It didn’t last. If we were ever a republic of virtue, we’re not that today, as evidenced by how we rank on Transparency International’s CPI. Wholly corrupt politicians such as Louisiana’s Edwin Edwards might find themselves charged with bribery, and backroom deal-makers like Virginia’s Eric Cantor might be dumped by the voters. But it’s easy to point to successful politicians who’ve raised pay-for-play to a fine art while avoiding the threat of criminal liability. Along the way something went wrong. The Framers meant to produce a corruption-free government, but like a boomerang their Constitution flew back and hit us on the head.
In The Federalist Papers, the selling document for our Constitution, James Madison described a government in which the different branches—executive, legislative and judicial—would be set in equipoise, in a regime of separated powers. The separation of powers means several different things, but all of the convention delegates including Madison thought it would check the possibility of public corruption. That’s not how it turned out, however, for two reasons.

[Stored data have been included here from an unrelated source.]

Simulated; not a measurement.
{"formula": "Tl3Sc3HfSe8", "space_group": "R-3m", "property": "orbital make-up of the electronic states", "method": {"name": "r²SCAN+rVV10, with Löwdin's projections of the states", "program": "our DFT code", "known_error": "In our tests on 61 crystals, our DFT code and VASP agreed within 0.05 eV on a centre and 1 point on a share nine times in ten, but another choice of orbitals often changes a share by 10 to 60% of itself, and typically moves a centre by 0.1 eV, or by 0.3 for an early metal's d and 0.7 for a metal's p."}, "notes": ["Our DFT code projects the states on free atoms' orbitals, made orthogonal by Löwdin's method, and our own script averages over energy, so counts and shares are approximate.", "A shell's centre is the mean energy of the middle 80% of its filled states, over all its element's atoms, and its marks are the means around their 10% and 90% points. Its count includes its share of the bonds, so a formally empty shell has one too.", "Energies are from the valence-band top, and states are counted down to −17 eV. A shell may have gaps between its marks, so its centre is a mean and needn't be a level. Weight in a distant band can pull a mark far out, and the centre too.", "The shares of the highest filled and the lowest empty state are means over any states that are degenerate with them. Those within 0.3 eV can differ, since a flatter band nearby can outweigh that state.", "The rest of the states lies in shells that aren't named, such as most elements' outer s, or in no orbital, as between the atoms. Most metals' empty p shells aren't projected on, so their neighbours' counts and shares take in part of that weight.", "The d shell of Sc is wide enough to take in part of the neighbours' states, so its weight in the filled states can be too high.", "These states are calculated without spin–orbit coupling, which would split Hf 5d, Se 4p and Tl 6p.", "The remaining notes are on the crystal's structure and ground state.", "Without spin–orbit coupling, a narrow gap in r²SCAN+rVV10 of a compound of Sb, Te, Hg or Tl can be too wide as well as too narrow."], "values": {"filled_shells": {"Tl 6s": {"electrons_per_atom": 1.9, "centre_eV": -5.12, "lower_mark_eV": -6.7, "upper_mark_eV": -1.7}, "Tl 6p": {"electrons_per_atom": 0.9, "centre_eV": null, "lower_mark_eV": null, "upper_mark_eV": -2.3}, "Sc 3d": {"electrons_per_atom": 1.6, "centre_eV": null, "lower_mark_eV": null, "upper_mark_eV": -1.7}, "Hf 5d": {"electrons_per_atom": 2.6, "centre_eV": null, "lower_mark_eV": null, "upper_mark_eV": -2.2}, "Se 4p": {"electrons_per_atom": 4.7, "centre_eV": -2.9, "lower_mark_eV": -4.7, "upper_mark_eV": -1.5}}, "shares_within_0.3_eV_of_the_valence_band_top_percent": {"Se 4p": 75, "Tl 6s": 19, "Sc 3d": 2, "Tl 6p": 1, "the rest": 2}, "shares_within_0.3_eV_of_the_conduction_band_bottom_percent": {"Sc 3d": 50, "Hf 5d": 28, "Tl 6p": 8, "Se 4p": 7, "the rest": 7}, "shares_of_the_highest_filled_state_percent": {"Se 4p": 78, "Tl 6s": 21, "the rest": 1}, "shares_of_the_lowest_empty_state_percent": {"Sc 3d": 48, "Hf 5d": 30, "Tl 6p": 13, "Se 4p": 2, "the rest": 7}}, "structure": {"cell": {"a": 7.756, "c": 23.201}, "sites": [["Tl", "9d", 0.5, 0, 0.5], ["Sc", "9e", 0.5, 0, 0], ["Hf", "3a", 0, 0, 0], ["Se", "6c", 0, 0, 0.2683], ["Se", "18h", 0.1653, 0.8347, 0.0654]], "relaxed_in": "r²SCAN+rVV10", "starting_structure": "a calculated one from the Alexandria database"}, "ground_state": {"method": "r²SCAN+rVV10", "program": "our DFT code", "energy_above_hull_meV_per_atom": 0, "magnetic_order": "none"}, "notes_on_the_results": {"notes": ["Part of Tl 6p lies far down, among the s bands, which pull its lower mark down to −13.2 eV, and can pull its centre too, which comes out at −5.60 eV, so neither is given as a value.", "Part of Sc 3d lies far down, among the s bands, which pull its lower mark down to −9.0 eV, and can pull its centre too, which comes out at −3.00 eV, so neither is given as a value.", "Part of Hf 5d lies far down, among the s bands, which pull its lower mark down to −11.2 eV, and can pull its centre too, which comes out at −3.91 eV, so neither is given as a value."]}, "run_times": {"this_property": ["Our DFT code, r²SCAN+rVV10 single point with density of states (15 atoms, 5×5×5 k-mesh, 9×9×9 k-mesh for the density of states): 46 s on 16 vCPUs (Intel Xeon)."]}}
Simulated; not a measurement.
{"formula": "Sr3Al2Ge2", "space_group": "Immm", "property": "dilute substitutional solute", "of": {"solute": "P"}, "method": {"name": "r²SCAN supercell, relaxed in a fixed cell and corrected for its strain", "program": "dft", "known_error": "In pure non-magnetic metals, plain r²SCAN missed 22 measured heats of solution by 0.13 eV on average and up to 0.5, 32 changes of volume by 0.6 Å³ and up to 3.8, with transition metals' the worst, and 18 bindings with a vacancy by 0.07 eV and up to 0.2, and all three heats at saturation were 0.3 to 0.7 eV too high; no compound was checked."}, "notes": ["One atom of P took the place of one of Ge or Al or Sr in a supercell of 56 atoms that repeats every 9.7 Å, and the atoms were relaxed in the fixed cell. Each of four unlike sites was calculated.", "An element's sites are numbered in the order in which the structure lists them."], "values": {"replaces": "Ge", "heat_of_solution_from_its_element_eV": -1.97, "chemical_potential_of_the_replaced_atom_for_that_heat_from_its_element_eV": -1.37, "heat_of_solution_at_saturation_eV": 0.62, "change_of_volume_Å3_per_solute_atom": -10.1}, "structure": {"cell": {"a": 4.234, "b": 4.87, "c": 19.234}, "sites": [["Sr", "2a", 0, 0, 0], ["Sr", "4j", 0.5, 0, 0.1844], ["Al", "4i", 0, 0, 0.4336], ["Ge", "4j", 0.5, 0, 0.3595]], "relaxed_in": "r²SCAN", "starting_structure": "a calculated one from the Materials Project"}, "ground_state": {"method": "r²SCAN", "program": "dft", "energy_above_hull_meV_per_atom": 0, "magnetic_order": "none"}, "notes_on_the_results": {"notes": ["Its heat of solution on Ge is −1.97 eV, counted from black P (space group Cmce; measured enthalpies usually start from red P or else from white P, which lies higher), so dissolving it gives off heat. That is for the growth of the host that favours the solute most, with a chemical potential, counted from the element at 0 K, of −1.37 eV for Ge, in equilibrium with solid Sr₂Ge from the Materials Project and solid SrAl₂ from the Materials Project. The heat would be −0.76 eV on Al, 0.78 eV on Sr2 and 0.85 eV on Sr1, in the growth that favours each. So those differences needn't be site preferences. The P prefers the site of Ge to that of Al by 1.32 eV where the host is grown poorest in Ge, the site of Ge to that of Al by 0.78 eV where it is poorest in Al, and the site of Ge to that of Al by 0.60 eV where it is poorest in Sr. At saturation the heat on Ge is 0.62 eV, with chemical potentials, counted from the elements at 0 K, of −2.32 eV for P and −1.09 eV for Ge, in equilibrium with solid Sr₃AlP₃ (structure by analogy), solid SrAl₄ from the Materials Project and solid Sr₃P₂ from the Materials Project. That heat depends on how stable solid Sr₃AlP₃ really is, for which only a predicted structure was used. The higher the heat at saturation, the less dissolves.", "With the P on Ge, relaxing moves the nearest atoms: 2 Al by 0.03 Å inwards. The P ends 0.04 Å off the site, and as nearest neighbours has 2 Al at 2.50 Å. By the cell's stress and the host's bulk modulus, each atom of P would shrink the crystal by 10.1 Å³, or 36% of a mean atom's volume. This state has no moments, and no run started with one on the solute.", "On Al the P would change the volume by −11.8 Å³, and has 1 Al at 2.52 Å and 2 Ge at 2.60 Å. On Sr2 it would change the volume by −0.9 Å³, ends 1.49 Å off the site, and has 1 Al at 2.39 Å and 1 Ge at 2.40 Å. On Sr1 it would change the volume by −9.5 Å³, ends 1.51 Å off the site, and has 4 Al at 2.64 Å and 1 Sr at 2.92 Å.", "No site between the atoms was calculated. Each cell was relaxed again after the P had been pushed 0.3 Å off its place, so that no symmetry could hold it. That lowered the cell's energy by 0.18 eV for the lone P on Sr2 and 2.71 eV for the lone P on Sr1, and the results above are for those forms. A lower form may still have been missed. Zero-point motion and the entropy of vibrations are left out."]}, "run_times": {"this_property": ["Choice of a supercell: 3 s on 16 vCPUs (AMD EPYC).", "r²SCAN single point, 9 runs: from 26 s (7 atoms, 864 k-points) to 5.5 min (56 atoms, 108 k-points) on 16 vCPUs (AMD EPYC), summing to 18 min.", "r²SCAN relaxation in a fixed cell, 14 runs (56 atoms, 16 k-points): from 30 s (4 steps) to 2.5 min (11 steps) on 16 vCPUs (AMD EPYC), summing to 16 min.", "Together these used 9.0 vCPU-hours.", "Its runs, timed or not, include those on the perfect crystal, but not any shared ones behind its elements' energies and its competing phases."]}}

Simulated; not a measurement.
{"formula": "BaFe2F8", "space_group": "C2", "property": "altermagnetism and spin splitting", "method": {"name": "r²SCAN+U (U = 2.5 eV on Fe)", "program": "dft", "known_error": "Its classing of a given order agreed with a second analysis for all 137 antiferromagnets in our tests, and r²SCAN overstated the largest splitting by 40% in the one metal that we set against photoemission (Yang et al., arXiv:2405.12575)."}, "notes": ["These values belong to the calculated collinear order, which may well not be the real one, and another order would have others.", "A mean splitting is over a k-mesh with points where symmetry allows no splitting, which in our tests made it typically 5% too low, and can hide most of a small one.", "The remaining notes are on the crystal's structure and ground state.", "In our tests on five chlorides and bromides, the gap in r²SCAN with a U was up to 1.5 eV too narrow. We have tested no fluoride, whose gap may be several eV too narrow.", "r²SCAN+U can choose the wrong magnetic order, or give one to a crystal that really has none."], "caution": "Some of these results are doubtful; see the notes after them.", "values": {"is_altermagnet": true, "largest_spin_moment_within_a_sphere_μB": 4.03, "wave_type": "d", "mean_splitting_in_the_top_1_eV_of_filled_states_eV": 0.036, "mean_splitting_in_the_bottom_1_eV_of_empty_states_eV": 0.019, "largest_splitting_in_those_filled_states_eV": 0.153, "is_clearly_below_other_sorts_of_order": false, "best_other_order_less_best_altermagnet_meV_per_magnetic_atom": 0.4}, "structure": {"cell": {"a": 13.879, "b": 4.686, "c": 4.757, "beta": 98.74}, "sites": [["Ba", "2a", 0, 0, 0], ["Fe", "4c", 0.1948, 0.6517, 0.7176], ["F", "4c", 0.0909, 0.4765, 0.8725], ["F", "4c", 0.099, 0.8903, 0.5159], ["F", "4c", 0.2017, 0.3788, 0.4191], ["F", "4c", 0.2039, 0.933, 0.0372]], "relaxed_in": "r²SCAN+U (U = 2.5 eV on Fe)", "starting_structure": "a guess, made by putting other elements into another crystal's structure, and relaxing or resizing it with learned potentials"}, "ground_state": {"method": "r²SCAN+U", "program": "dft", "energy_above_hull_meV_per_atom": 4, "magnetic_order": "antiferromagnetic"}, "notes_on_the_results": {"notes": ["In the calculated order, spins are opposed in all of the Fe–Fe pairs at 3.62 Å and in all at 3.72 Å. The real crystal's pattern can be another.", "It is an altermagnet, of d-wave type. No translation or inversion takes one spin's atoms to the other's, but a twofold rotation does. So the two spins' bands are split, with a sign that changes across two surfaces through Γ. Of the orders that were searched, the best that isn't an altermagnet lies within 0.5 meV per Fe of it, which is too close to rank. That compares the best order of each sort on the structure and k-points of the search's rougher runs, and so leaves out what each gains by relaxing. The two oppose about the same shares of the near pairs of spins, so a list of orders by those shares may show them as one. An order that alternates from cell to cell is no altermagnet. For each of the 5 distinct ways to double the cell, the one that is most like this order was also run, with no atom moved from this order's own relaxed structure. The lowest of those, which alternates across the (100) planes, lies within 0.5 meV per Fe of it, which is too close to rank. The energy that is given for the best other order counts the lowest of the doubled cells too.", "The splittings leave out spin–orbit coupling, and are between each band and the same band of the other spin at its k-point. The largest splitting found in the top 1 eV of the filled states is 0.15 eV, between −0.55 and −0.40 eV from the valence top, at a point near k = (0.67, 0.33, −0.21). Bands are paired in order of energy, which understates a splitting where they cross. Here k is in the reciprocal axes of the conventional cell."]}, "run_times": {"this_property": ["r²SCAN+U single point, 6 runs (spin-polarised): from 13 s to 20 s (both of those: 22 atoms, 60 k-points) on 16 vCPUs (AMD EPYC), summing to 96 s."]}}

First, the grim logic of the separation of powers ensures that over time the preponderance of power will come to reside in the executive branch.6 That’s what has happened in nearly every other presidential regime and it’s happening apace in the United States. The president has slipped off many of the constraints that were meant to curb his authority through the separation of powers. He makes laws by regulatory fiat and executive order, and unmakes them by refusing to enforce properly enacted legislation. He can reward friends and punish enemies in ways the Framers would not have anticipated.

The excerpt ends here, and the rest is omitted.